## Task directions:
Nothing but the lines from the one containing "We ran r2SCAN" through the one containing "calculated band gap Eg: 0.00 eV", both included, should be given again, each exactly as written below.

## Records shown:
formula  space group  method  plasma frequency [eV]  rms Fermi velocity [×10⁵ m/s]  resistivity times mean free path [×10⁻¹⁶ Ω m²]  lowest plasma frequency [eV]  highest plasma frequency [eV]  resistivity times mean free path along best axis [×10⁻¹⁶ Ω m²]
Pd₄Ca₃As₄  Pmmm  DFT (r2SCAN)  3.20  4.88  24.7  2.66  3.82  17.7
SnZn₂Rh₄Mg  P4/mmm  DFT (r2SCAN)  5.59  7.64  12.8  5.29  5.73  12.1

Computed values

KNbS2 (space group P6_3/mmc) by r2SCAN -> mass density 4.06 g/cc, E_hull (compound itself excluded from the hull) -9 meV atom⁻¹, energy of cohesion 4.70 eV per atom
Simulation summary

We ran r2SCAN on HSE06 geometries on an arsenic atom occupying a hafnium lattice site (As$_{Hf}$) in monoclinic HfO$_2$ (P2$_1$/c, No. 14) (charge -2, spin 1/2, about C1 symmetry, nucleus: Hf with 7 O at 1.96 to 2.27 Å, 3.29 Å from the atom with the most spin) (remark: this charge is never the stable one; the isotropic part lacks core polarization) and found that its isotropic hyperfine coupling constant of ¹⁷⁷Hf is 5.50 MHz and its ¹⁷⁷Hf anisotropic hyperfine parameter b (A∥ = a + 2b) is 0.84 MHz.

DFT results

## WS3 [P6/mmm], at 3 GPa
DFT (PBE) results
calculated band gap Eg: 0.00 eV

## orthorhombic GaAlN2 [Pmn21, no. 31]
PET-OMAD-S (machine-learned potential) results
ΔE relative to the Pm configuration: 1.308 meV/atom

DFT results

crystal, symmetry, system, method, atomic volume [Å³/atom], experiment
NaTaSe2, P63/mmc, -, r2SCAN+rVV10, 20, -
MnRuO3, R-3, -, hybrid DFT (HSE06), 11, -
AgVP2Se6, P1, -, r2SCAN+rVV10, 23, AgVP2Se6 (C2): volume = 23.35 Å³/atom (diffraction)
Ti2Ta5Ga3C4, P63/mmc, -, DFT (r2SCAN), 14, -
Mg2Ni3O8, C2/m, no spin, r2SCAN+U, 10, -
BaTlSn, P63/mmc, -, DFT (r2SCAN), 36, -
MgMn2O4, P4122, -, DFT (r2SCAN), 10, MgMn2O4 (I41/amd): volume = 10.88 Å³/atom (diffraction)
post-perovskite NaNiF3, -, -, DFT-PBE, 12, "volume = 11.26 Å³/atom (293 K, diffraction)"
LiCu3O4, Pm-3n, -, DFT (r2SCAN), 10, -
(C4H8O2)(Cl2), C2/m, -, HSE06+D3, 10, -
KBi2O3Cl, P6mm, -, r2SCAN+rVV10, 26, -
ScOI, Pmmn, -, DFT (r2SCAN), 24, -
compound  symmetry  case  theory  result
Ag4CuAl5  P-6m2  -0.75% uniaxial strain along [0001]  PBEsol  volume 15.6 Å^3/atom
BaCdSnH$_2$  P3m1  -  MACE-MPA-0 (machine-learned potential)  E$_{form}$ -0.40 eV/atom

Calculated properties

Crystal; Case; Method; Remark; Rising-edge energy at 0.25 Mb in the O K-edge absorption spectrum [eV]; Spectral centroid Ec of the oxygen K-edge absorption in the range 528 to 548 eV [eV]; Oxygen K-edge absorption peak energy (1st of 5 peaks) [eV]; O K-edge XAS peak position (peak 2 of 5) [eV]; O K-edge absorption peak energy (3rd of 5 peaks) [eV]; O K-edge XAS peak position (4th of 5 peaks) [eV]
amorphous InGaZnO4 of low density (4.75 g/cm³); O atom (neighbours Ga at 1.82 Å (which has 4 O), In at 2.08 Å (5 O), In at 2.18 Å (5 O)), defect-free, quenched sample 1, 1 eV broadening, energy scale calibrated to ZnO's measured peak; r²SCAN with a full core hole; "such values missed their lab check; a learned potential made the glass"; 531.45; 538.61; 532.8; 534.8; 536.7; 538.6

--

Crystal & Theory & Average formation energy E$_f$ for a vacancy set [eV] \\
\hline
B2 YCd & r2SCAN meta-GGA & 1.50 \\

--

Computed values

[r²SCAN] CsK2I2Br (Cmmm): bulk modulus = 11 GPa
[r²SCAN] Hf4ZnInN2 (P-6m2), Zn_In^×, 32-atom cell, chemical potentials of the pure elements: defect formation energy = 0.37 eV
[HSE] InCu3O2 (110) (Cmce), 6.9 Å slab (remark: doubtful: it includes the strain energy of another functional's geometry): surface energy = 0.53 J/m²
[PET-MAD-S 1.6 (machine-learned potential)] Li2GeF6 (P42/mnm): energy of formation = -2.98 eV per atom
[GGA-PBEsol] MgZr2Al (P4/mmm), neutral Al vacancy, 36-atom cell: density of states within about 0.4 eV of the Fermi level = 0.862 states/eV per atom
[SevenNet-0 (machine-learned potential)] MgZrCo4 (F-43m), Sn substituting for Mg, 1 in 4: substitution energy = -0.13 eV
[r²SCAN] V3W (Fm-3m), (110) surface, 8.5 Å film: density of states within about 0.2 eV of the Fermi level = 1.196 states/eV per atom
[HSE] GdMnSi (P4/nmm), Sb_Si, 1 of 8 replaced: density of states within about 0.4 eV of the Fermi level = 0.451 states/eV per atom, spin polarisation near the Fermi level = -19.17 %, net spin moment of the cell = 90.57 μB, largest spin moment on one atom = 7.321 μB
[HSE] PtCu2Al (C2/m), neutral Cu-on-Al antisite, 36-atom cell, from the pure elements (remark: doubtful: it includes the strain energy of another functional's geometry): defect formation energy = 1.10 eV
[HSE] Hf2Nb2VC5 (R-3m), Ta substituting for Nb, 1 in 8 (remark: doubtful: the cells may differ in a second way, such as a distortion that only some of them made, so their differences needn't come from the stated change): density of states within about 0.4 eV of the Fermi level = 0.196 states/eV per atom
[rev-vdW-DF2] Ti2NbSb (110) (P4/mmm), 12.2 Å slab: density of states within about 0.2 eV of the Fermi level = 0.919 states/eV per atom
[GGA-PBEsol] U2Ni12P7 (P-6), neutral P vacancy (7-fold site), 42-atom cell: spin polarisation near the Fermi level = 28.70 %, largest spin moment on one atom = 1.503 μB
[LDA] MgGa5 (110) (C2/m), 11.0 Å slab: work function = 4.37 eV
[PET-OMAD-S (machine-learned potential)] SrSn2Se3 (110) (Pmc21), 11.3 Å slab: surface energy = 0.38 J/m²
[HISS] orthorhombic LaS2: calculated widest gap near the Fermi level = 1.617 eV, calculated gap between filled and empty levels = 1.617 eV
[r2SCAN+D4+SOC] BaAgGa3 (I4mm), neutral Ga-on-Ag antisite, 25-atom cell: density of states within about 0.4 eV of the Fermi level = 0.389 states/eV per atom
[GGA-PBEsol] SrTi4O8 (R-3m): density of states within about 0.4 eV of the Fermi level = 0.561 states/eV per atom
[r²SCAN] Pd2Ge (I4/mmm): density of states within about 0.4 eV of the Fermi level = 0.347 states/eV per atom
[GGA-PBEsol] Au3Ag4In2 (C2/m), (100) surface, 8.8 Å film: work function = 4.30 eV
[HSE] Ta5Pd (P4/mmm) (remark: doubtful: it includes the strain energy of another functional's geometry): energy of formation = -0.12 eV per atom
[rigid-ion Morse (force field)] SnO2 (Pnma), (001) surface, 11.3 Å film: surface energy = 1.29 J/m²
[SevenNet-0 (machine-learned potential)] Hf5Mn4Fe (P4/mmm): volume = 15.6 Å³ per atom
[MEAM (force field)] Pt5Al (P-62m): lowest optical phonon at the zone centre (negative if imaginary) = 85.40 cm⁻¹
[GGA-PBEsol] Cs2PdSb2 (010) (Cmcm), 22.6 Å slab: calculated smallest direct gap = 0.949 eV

## Solution to this task:
We ran r2SCAN on HSE06 geometries on an arsenic atom occupying a hafnium lattice site (As$_{Hf}$) in monoclinic HfO$_2$ (P2$_1$/c, No. 14) (charge -2, spin 1/2, about C1 symmetry, nucleus: Hf with 7 O at 1.96 to 2.27 Å, 3.29 Å from the atom with the most spin) (remark: this charge is never the stable one; the isotropic part lacks core polarization) and found that its isotropic hyperfine coupling constant of ¹⁷⁷Hf is 5.50 MHz and its ¹⁷⁷Hf anisotropic hyperfine parameter b (A∥ = a + 2b) is 0.84 MHz.

DFT results

## WS3 [P6/mmm], at 3 GPa
DFT (PBE) results
calculated band gap Eg: 0.00 eV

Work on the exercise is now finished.